On Monday, my friend Morgan and I were eating lunch out on a patio, soaking in the beautiful weather and feeling guilty that we had it so good in LA, while so much of the rest of the country was buried under snow and sleet. (Morgan is now out on fire lines reporting for NBC News.)
By Tuesday, winds had shifted and picked up so fast that the speed of spreading wildfires was measured in miles per hour. On that day, the largest of the many fires in LA county, the Palisades Fire, burned to ashes the neighborhood where my partner Rob and his family grew up. The humans are safe, but so much property is wiped out. The post office where his sister mailed her college applications. Where they bought their Thanksgiving turkey every year. Where they rode their bikes. (Rob’s sister Joanna wrote heart-wrenchingly of this, for The New York Times.)
Below is video of the Palisades Village part of Pacific Palisades, on Tuesday night at sunset.

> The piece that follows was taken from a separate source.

Calculated properties

[rVV10] CaB2N4H16 (C2/m, No. 12), neutral native N interstitial, simulation box of 69 atoms: net μ_spin per cell = 1 μB, largest atomic spin magnetic moment = 0.091 μB
[PBEsol] ZnBa2Si2O7 (C2/c, No. 15), Rb incorporated on the Ba sublattice, 25% Rb doping: net μ_spin per cell = 0.999 μB, largest atomic spin magnetic moment = 0.127 μB
[r²SCAN] ZnCuF5 (C2/c, No. 15), neutral Zn vacancy, simulation box of 28 atoms (remark: not the ground state): net μ_spin per cell = 6 μB, largest atomic spin magnetic moment = 1.116 μB
[SCAN] CrK3O8 (I-42m, No. 121), neutral Li interstitial, simulation box of 24 atoms: net μ_spin per cell = 3 μB, largest atomic spin magnetic moment = 2.006 μB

On Wednesday morning, I awoke to a message asking whether I could be on Morning Edition in 20 minutes. Before I went to sleep the night before, I had reached out to my old colleagues at NPR on the national desk, which is the desk that springs into action in a disaster. By the time I woke up, the editors of this metastasizing story were hungry for more coverage and I frankly felt relieved to be able to pitch in to contribute. So far, between a near constant stream of spot news dispatched, I’ve reported on folks who lost their homes in Pasadena and the Palisades, and the extraordinary volunteer effort to aid during this disaster.
Thursday the girls were all home from school, as their classes were canceled. We held a morning meeting as a family to discuss how to help. Eva suggested fostering kitties, because she is a cat person. Luna suggested making sandwiches for those in need, which is something we do for displaced people at other times during the year. Our most anxious child, Isa said, “WHAT ABOUT US?! What if WE need to evacuate and our house burns down?” By evening, we had made the sack lunches for Covenant House, a shelter for displaced young people, and I delivered them to K-town since I was reporting in that neighborhood anyway. Seeing the outpouring of donations and community come together in this crisis moved me deeply; I love Los Angeles, I love all its shapes and sizes and colors and the faith folks have in this place and each other.
And folks on Instagram got us in touch with a woman in the Palisades who lost her home and needed to find shelter for their eight cats. Now we have Minx, a fire victim and evacuee, at our house.
Friday, thanks to enduring relationships with NPR producers, Janet W. Lee, who happened to be in town, mixed our K-town piece while I tried to keep the kids occupied, as schools remain closed. By evening, Rob’s mom, who thought she was okay to head back to her Brentwood house, had to heed the warnings to stay out of the mandatory evacuation zone, for the officials had instituted a dusk to dawn curfew, which remains in effect.
What a year this week has been. There is no one in this county of 10 million that doesn’t know someone who lost everything. The scale of this disaster will change this special place forever. We count ourselves among the fortunate ones. Still cozy, in our own homes, with our creatures, and with all the food and water and power we need. Please consider giving to these aid organizations, which my friend and fellow Angeleno
shared this morning:A compiled list of families affected by the Eaton fire that you can support directly
Stand Up for Standups - specifically for comedians who need support, fill out this form
Inclusive Action - a fund for open-air workers who have lost all their income
The LA Food Bank is always a great resource and a wonderful place to donate or volunteer
SELAH does great work year-round and is specifically helping unhoused folks during this brutal period of time to be living outside
LA Works is keeping an updated list of volunteer needs throughout the area.
That’s it from me, for now. Thank you for checking in and all your well wishes.
With gratitude,
E
So glad you all are safe! And honored to be considered an Angeleno by you
I felt so comforted hearing you on NPR today. Sending a lot of love to you and our city.